A faithful copy of the whole listing is required, with nothing left out.

■ **Data provided**
---*---

Relaxed structures: VPt3

In VPt3, every V atom was replaced by Ti or Sn. Each began in the structure of VPt3, and the atoms and the lattice relaxed within its symmetry.

SnPt3 (Pm-3m), held on the lattice of VPt3, relaxed in PBEsol (VASP):
{"group": "Pm-3m", "cell": {"a": 3.868}, "sites": [["Pt", "3c", 0, 0.5, 0.5], ["Sn", "1a", 0, 0, 0]]}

---*---

■ **Reply**
Relaxed structures: VPt3

In VPt3, every V atom was replaced by Ti or Sn. Each began in the structure of VPt3, and the atoms and the lattice relaxed within its symmetry.

SnPt3 (Pm-3m), held on the lattice of VPt3, relaxed in PBEsol (VASP):
{"group": "Pm-3m", "cell": {"a": 3.868}, "sites": [["Pt", "3c", 0, 0.5, 0.5], ["Sn", "1a", 0, 0, 0]]}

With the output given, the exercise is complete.